I recognize the self-destructive behavior that you’re carrying out in an attempt to punish yourself. And I know you know intellectually, you didn’t do anything wrong, but somewhere along the way, you lost yourself. You don’t know when exactly it started, but over time, you started to believe the lies your mind had been whispering to you. You internalized the lie about not being worthy…of love, of grace, of good things, of success, of the friends and family you have in your life, of the opportunities you’ve been given.

I know all about the nights you spend drinking by yourself, or starving yourself, or getting high, or harming your body; of setting yourself up for heartbreak or humiliation, of sabotaging yourself in one way or another, because you want your physical body to feel the pain that is debilitating you from the inside.

I’ve seen you looking through old pictures of better times with a sad nostalgia, thinking about who you were then, and wondering if the demons have always been there, but just dormant. You wonder if there was anything you could have done back then to prevent what’s happening now. I know that feeling of wanting to crawl out of your skin and just become someone else, because anything would be better than being you right now.

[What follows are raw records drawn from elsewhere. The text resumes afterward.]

ML-r²SCAN+rVV10 predicts that Fm-3m LaS(100)/P-4m2 Ga₂AsP(100) [zincblende (110)] (remark: this method failed a lab check) has a work of separation of 1.26 J/m².
ML-r²SCAN with HSE06's shift predicts that amorphous Se₆₅Sb₂₆As₉ (remark: a learned potential made the glass; this method failed a lab check) has an estimated Tauc gap of 1.32 eV.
Predictions of a model fitted to DFT for possibly hypothetical materials (not first-principles results).

We ran ML-r²SCAN on CaRhSbS₆ (P312) and found that its compression modulus is 45.6 GPa.
When Ba₄Sc₂Si₂O₁₁ (I4/mmm) is calculated with ML-HSE06, the estimated band-gap energy is 4.55 eV.
We ran ML-r²SCAN on the (001) surface of ZrMo2S4 (C2/m) and found that its surface formation energy is 0.62 J/m^2.
We ran ML-r²SCAN on the (001) surface of Zr₃TiMo₈O₃₂ (C2) and found that its surface formation energy is 0.45 J/m^2.
We ran ML-HSE06 on the (010) surface of AgCrP2Se6 (P2/c) (from the bulk band edges) and found that its IP is 5.92 eV.
We ran ML-r²SCAN on UVO₃(AsO₄)(SeO₄) (P1̄) and found that its r2SCAN high-frequency relative permittivity is 3.54.
When Co at the Mg position (CoMg) in CuMgAuO₄ (Imma) is calculated with ML-HSE06 (remark: further charges may be stable), the (0/-) CTL above the VBM is 1.94 eV.
We ran ML-r²SCAN+rVV10 on Pm-3m AuZn(111) on P63/mmc HfTe2(0001) (remark: this method failed a lab check) and found that its work per unit area to separate the interface into two free surfaces is 0.69 J/m^2.
When LaPd3 on InAlP2(001) is calculated with ML-r²SCAN with HSE06 band edges (remark: this method failed a lab check), the n-SBH is 1.06 eV.
When the (100) surface of NaZnRe₄BCl₁₄O₉ (P1̄) is calculated with ML-r²SCAN+rVV10, the IP is 6.72 eV.
When ZrTaOs2SbTe (P-4m2) is calculated with ML-DD-r²SCANH with spin-orbit coupling, the estimated band-gap energy is 0.88 eV.
When Cs₂Zn₂O₃ (P2₁/c) is calculated with ML-r²SCAN, the hole effective mass mh* is 3.7 m0.
We ran ML-r²SCAN on Y₄Sc₈Ge₃Pt₂₇ (Fmmm) and found that its estimated band-gap energy is 0.00 eV.
When the hexagonal InGaO₃ (101̄0)/tetragonal Pr₂O₂Te (101) interface is calculated with ML-r²SCAN+rVV10 with HSE06 band edges (remark: 4f levels left out), the valence-band edge of InGaO₃ above that of Pr₂O₂Te is -2.95 eV.
We ran ML-r²SCAN with HSE06 band edges on P at the Si position (PSi) in Cu₂CdSiSe₄ (Pmn2₁) (in the growth environment that most promotes this defect) (remark: further charges may be stable) and found that its ΔHf (EF = E_VBM + Eg/2) is 1.61 eV.
We ran ML-r²SCAN with HSE06 band edges on RuZn3 on diamond(001) (remark: this method failed a lab check) and found that its n-SBH is 4.63 eV.
We ran ML-r²SCAN on Pt₂PdIn (P2₁/m) and found that its formation enthalpy is -0.42 eV per atom.
When Sr₆Ca₂AgPd₃Au₈ (R3m) is calculated with ML-r²SCAN+rVV10, the formation enthalpy is -0.70 eV per atom.
We ran ML-r²SCAN on CuAl on InP(110) and found that its specific interfacial energy is 0.95 J/m^2.
When melt-quenched amorphous SiTiTaOxNy (Si:Ti:Ta = 85:10:5, O:N = 94:6) is calculated with an ML model of a learned potential, the mass per unit volume is 2.56 g/cm³.
When monolayer SnO on NbN(100) is calculated with ML-r²SCAN+rVV10, the unrelaxed separation energy per unit area is 1.16 J/m^2.
We ran ML-r²SCAN on Al₂MoO₆ (Pbcm) (T = 300 K) and found that its lattice thermal conductivity κ_pure of isotopically pure material is 8.9 W m-1 K-1.
When the (103) surface of V3Ni11S2 (I4/mmm) is calculated with ML-RPBE, the DFT-RPBE adsorption energy E_ads of H is -0.58 eV.
When melt-quenched amorphous phosphorus zinc niobium tungsten oxide (P₀.₆₇Zn₀.₁₃Nb₀.₁₃W₀.₀₇O₂.₃₄) is calculated with ML-r²SCAN+rVV10 (remark: a learned potential made the glass), the elastic modulus is 54 GPa.
When FeIn(ScO3)2 (R-3) is calculated with ML-r²SCAN+U, the estimated band-gap energy is 2.85 eV.
When Sc₆HgAs₃Se₂ (Pmmn) is calculated with ML-r²SCAN+D4, the compression modulus is 86 GPa.
When the monolayer α-In₂Se₃ (octahedral In down)/1T-TaSe₂ interface is calculated with ML-r²SCAN+rVV10, the unrelaxed separation energy per unit area is 0.26 J/m^2.
We ran ML-HSE06 on La₃₂Ge₇Bi₁₆Te (P4mm) and found that its estimated band-gap energy is 0.00 eV.
We ran ML-r²SCAN on Sc₂ZrCoCu₂Al₃ (Amm2) and found that its estimated band-gap energy is 0.00 eV.
We ran ML-r²SCAN with HSE06 band edges on Mn at the Ga position (MnGa) in indium gallium zinc oxide (Cmcm) (in the growth environment that most promotes this defect) (remark: further charges may be stable) and found that its ΔHf (EF = E_VBM + Eg/2) is 0.37 eV.
We ran an ML model of a dielectric-dependent hybrid + SOC on the BiYO₃/SrₓPb₁₋ₓHfO₃ (x = 0.5) heterojunction on a (001) NaSbO₃ substrate (remark: this method failed a lab check) and found that its conduction-band edge of Sr₀.₅Pb₀.₅HfO₃ above that of BiYO₃ is -0.03 eV.
When melt-quenched amorphous B-P-Ta (19 at.% P and 11 at.% Ta, balance B) is calculated with ML-r²SCAN (remark: a learned potential made the glass), the density (d) is 6.37 g/cm³.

La2Pt4ZnCu3 in P-4m2 by ML-r²SCAN → Im ε_inter at ħω = 0.75 eV 47.9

Ba₃Al₂As₄ (space group C2/c), antisite As on the Al sublattice (As_Al) | ML-r²SCAN+rVV10 with HSE06 band edges (remark: further charges may be stable) | (0/-) defect level above the top of the valence band: 1.20 eV
LaCr₃Ru₄O₁₂ (space group Im3̄) | ML-PBEsol | ΔEf: -1.60 eV per atom
hexagonal tantalum disilicide (101̄0) on top of NiAs-type rhodium monotelluride (101̄0) | ML-r²SCAN+rVV10 (remark: this method failed a lab check) | interfacial work of separation: 2.27 J m⁻²
GaFe₃Al₄(112) surface (space group P4/mmm) | ML-r2SCAN | E_vac − EF: 4.51 eV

I too have fantasized about what the world would be like if I wasn’t in it. The moment when you’re driving fast around a bend, and the split second you think, what would happen if I just let go of the wheel and drove off the road into the depths below. The times when you’ve been walking down the street and thought, what if I stepped out in front of that bus, or the nights when you go to bed, and hope that you won’t wake up. I too have let my mind wander and play out the scenario of removing myself from the world – would my loved ones be happier? Would the world be a better place? Or what if I was never in this world in the first place? Would that be better?

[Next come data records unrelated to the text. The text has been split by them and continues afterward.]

Machine-learning estimates for real and hypothetical materials (not simulated directly):

Formula; Theory; Remark; Result
ZnO/Ga0.1875Al0.8125N heterojunction, strained to ZnO (10−10); ML-HSE06 + spin-orbit coupling; this method failed a lab check; valence-band edge of ZnO above that of Al0.8125Ga0.1875N 0.43 eV
Ga0.875In0.125As/In0.25Al0.6875Ga0.0625As heterojunction, strained to GaAs (001); ML-HSE06 + spin-orbit coupling; this method failed a lab check; valence-band edge of In0.125Ga0.875As above that of In0.25Al0.6875Ga0.0625As 0.34 eV
Ge0.46875Si0.53125/Ge0.78125Si0.21875 heterojunction, strained to Ge (001); ML-HSE06 + spin-orbit coupling; this method failed a lab check; valence-band edge of Si0.53125Ge0.46875 above that of Si0.21875Ge0.78125 -0.17 eV
Ga0.625In0.375As/In0.9375Ga0.0625As0.4375P0.5625 heterojunction, strained to GaSb (001); ML-HSE06 + spin-orbit coupling; this method failed a lab check; valence-band edge of In0.375Ga0.625As above that of In0.9375Ga0.0625As0.4375P0.5625 0.31 eV
GaAs/GaAs0.25Sb0.75 on GaAs(001); ML-HSE06 + spin-orbit coupling; this method failed a lab check; valence-band edge of GaAs above that of GaAs0.25Sb0.75 -0.92 eV
GaSb/In0.25Al0.4375Ga0.3125Sb heterojunction, strained to GaSb (110); ML-HSE06 + spin-orbit coupling; this method failed a lab check; valence-band edge of GaSb above that of In0.25Al0.4375Ga0.3125Sb 0.08 eV
In0.75Al0.25As/In0.8125Al0.1875As0.5P0.5 on InAs0.625P0.375(001); ML-HSE06 + spin-orbit coupling; this method failed a lab check; valence-band edge of In0.75Al0.25As above that of In0.8125Al0.1875As0.5P0.5 0.11 eV
Ga0.5625Al0.4375As/Hg0.875Mg0.125Se0.75Te0.25 heterojunction, strained to In0.5625Al0.4375P (001); ML-HSE06 + spin-orbit coupling; this method failed a lab check; valence-band edge of Al0.4375Ga0.5625As above that of Hg0.875Mg0.125Se0.75Te0.25 -0.39 eV
Zn0.5625Cd0.4375Se/In0.8125Ga0.1875As0.375P0.625 on Zn0.625Cd0.375Se(001); ML-HSE06 + spin-orbit coupling; this method failed a lab check; valence-band edge of Zn0.5625Cd0.4375Se above that of In0.8125Ga0.1875As0.375P0.625 -0.60 eV
In0.1875Ga0.8125As0.5625P0.4375/MgS0.875Te0.125 on In0.1875Ga0.8125P(001); ML-HSE06 + spin-orbit coupling; this method failed a lab check; valence-band edge of In0.1875Ga0.8125As0.5625P0.4375 above that of MgS0.875Te0.125 1.37 eV
In0.6875Al0.0625Ga0.25P/In0.125Ga0.875As0.75P0.25 heterojunction, strained to AlAs (001); ML-HSE06 + spin-orbit coupling; this method failed a lab check; valence-band edge of In0.6875Al0.0625Ga0.25P above that of In0.125Ga0.875As0.75P0.25 -0.37 eV
ZnS0.3125Te0.6875/Al0.375Ga0.625As0.25P0.75 on GaAs0.6P0.4(001); ML-HSE06 + spin-orbit coupling; this method failed a lab check; valence-band edge of ZnS0.3125Te0.6875 above that of Al0.375Ga0.625As0.25P0.75 0.55 eV
In0.75Al0.25As0.625Sb0.375/In0.75Al0.25As0.5625Sb0.4375 heterojunction, strained to InAs (001); ML-HSE06 + spin-orbit coupling; this method failed a lab check; valence-band edge of In0.75Al0.25As0.625Sb0.375 above that of In0.75Al0.25As0.5625Sb0.4375 -0.04 eV
GaSb0.8125As0.1875/Hg0.6875Mg0.3125S0.6875Se0.3125 heterojunction, strained to GaSb (110); ML-HSE06 + spin-orbit coupling; this method failed a lab check; valence-band edge of GaAs0.1875Sb0.8125 above that of Hg0.6875Mg0.3125S0.6875Se0.3125 1.27 eV
Cd0.625Zn0.375Se/In0.0625Al0.875Ga0.0625As heterojunction, strained to GaAs (001); ML-HSE06 + spin-orbit coupling; this method failed a lab check; valence-band edge of Zn0.375Cd0.625Se above that of In0.0625Al0.875Ga0.0625As -0.34 eV
Ga0.0625In0.9375As/In0.625Al0.375As0.6875Sb0.3125 heterojunction, strained to GaSb (001); ML-HSE06 + spin-orbit coupling; this method failed a lab check; valence-band edge of In0.9375Ga0.0625As above that of In0.625Al0.375As0.6875Sb0.3125 -0.10 eV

# Output of a DFT surrogate for materials that may not exist

When a-Al2O3 with a Sc3Ti overlayer is calculated with ML-r²SCAN (remark: a learned potential made the glass), the unrelaxed Wad is 4.5 J/m².
We ran ML-r²SCAN on a-HfO2 with a crystalline W3ZrN4 overlayer (remark: a learned potential made the glass) and found that its unrelaxed Wad is 1.5 J/m².
We ran ML-r²SCAN on a-HfO2 with a crystalline AgSc overlayer (remark: a learned potential made the glass) and found that its unrelaxed Wad is 3.7 J/m².
We ran ML-r²SCAN on a-SiO2 with a crystalline Ir3Ni overlayer (remark: a learned potential made the glass) and found that its unrelaxed Wad is 0.5 J/m².
We ran ML-r²SCAN on a-SiO2 with a La3Be overlayer (remark: a learned potential made the glass) and found that its unrelaxed Wad is 2.9 J/m².
We ran ML-r²SCAN on a-HfSiO4 with a TiTl overlayer (remark: a learned potential made the glass) and found that its unrelaxed Wad is 0.6 J/m².
We ran ML-r²SCAN on a-HfO2 with a Ca3Au overlayer, interfacial oxygen 4.5 nm⁻² (remark: a learned potential made the glass) and found that its unrelaxed Wad is 3.0 J/m².
We ran ML-r²SCAN on a-ZrO2 with a Ta3Ir overlayer, interfacial oxygen 2 nm⁻² (remark: a learned potential made the glass) and found that its unrelaxed Wad is 3.9 J/m².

# Learned estimates of DFT results for known or invented materials

When a crystalline NiW gate on a-ZrO2, with 4.5 interfacial O atoms per nm² is calculated with ML-r²SCAN (remark: a learned potential made the glass; this method failed a lab check), the effective work function is 4.38 eV.

We ran ML-r²SCAN on Co2Sb3 (R-3c) and found that its predicted band gap is 0.00 eV.

We ran ML-r²SCAN on Sc5Sn2As (P-62c, hexagonal) and found that its bulk modulus is 79 GPa.

We ran ML-r²SCAN on Li2Hf3La (P-3m1, trigonal) and found that its bulk modulus is 49.1 GPa.

When MgZrP2 (310) (Pna2_1, orthorhombic) is calculated with ML-r²SCAN+rVV10, the surface energy is 1.01 J/m2.

We ran ML-r²SCAN+rVV10 on W89Sb11 metallic glass (remark: a learned potential made the glass) and found that its density is 16.41 g/cm³.

We ran ML-r²SCAN+rVV10 on BiSbAs3Se9 (P2_1/c, monoclinic) and found that its mean lattice thermal conductivity with one isotope of each element at 300 K by the Boltzmann equation in r2SCAN is 0.58 W/(m K).

We ran ML-r²SCAN+rVV10 on Cs2NpI5Br (I4mm, tetragonal) and found that its mean electron effective mass is 9.7 m_e.

When a C dopant on an O site (C_O) in Ag10Si4O13 (P-1, triclinic) is calculated with ML-DD-RSH-CAM (remark: further charges may be stable), the transition level above valence band (+1/0) is 1.03 eV.

When RhIr7 (111) (Fm-3m, cubic) is calculated with ML-r²SCAN, the adsorption energy of S by r2SCAN is -2.32 eV.

We ran ML-r²SCAN with HSE06's shift on amorphous 45Al2O3·38.5B2O3·16.5TiO2 (remark: a learned potential made the glass; this method failed a lab check) and found that its predicted Tauc gap is 4.32 eV.

We ran ML-r²SCAN+rVV10 with HSE06 band edges on the ZrSiTe/WS2 monolayer junction (remark: this method failed a lab check) and found that its electron barrier is 1.14 eV.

But, dear survivor, as lonely and alone as you have felt, I’ve felt it too. And so have many others. And really, don’t you think that maybe every human, to some degree, can relate? I know the that the things that happened to you were dark and insidious, but here you are. You’re still here. That means something.

And now I see you fighting, I see you picking up the baton in the relay race with yourself for this next leg. I can see the bravery and courage that has taken everything in you to muster, to get to this point. You are already a survivor – but you want to thrive, and that makes me so happy. Because you will, and you deserve to, and the people who love you want you to. That’s the other thing – people do love you. I know that’s hard to believe right now, but it’s true. Some of them protect their own feelings by being angry with you, or brushing you off, or cutting you out, but the love is still there. Trust me.

Try to look out for the ones who express their love for you without condition though. That’s the energy you need right now. You know that no one can fix you except you, but I can tell you from experience, it sure does make a difference if you surround yourself with people who can love and support you transparently, without strings, without amplifying your shame, and without making you feel like you’re less than. Because you’re not.

Survivor, whatever it is that you have survived, as awful and painful and messed up as it is, it is a part of you, a part of your story. The challenge now, is to make sense of it all, and ultimately, gain strength from it. I know that sounds impossible, but you can do it, I believe in you. You’ve got this.

From one survivor to another, I’ve got you.

I’ve got you, and I’m not letting go.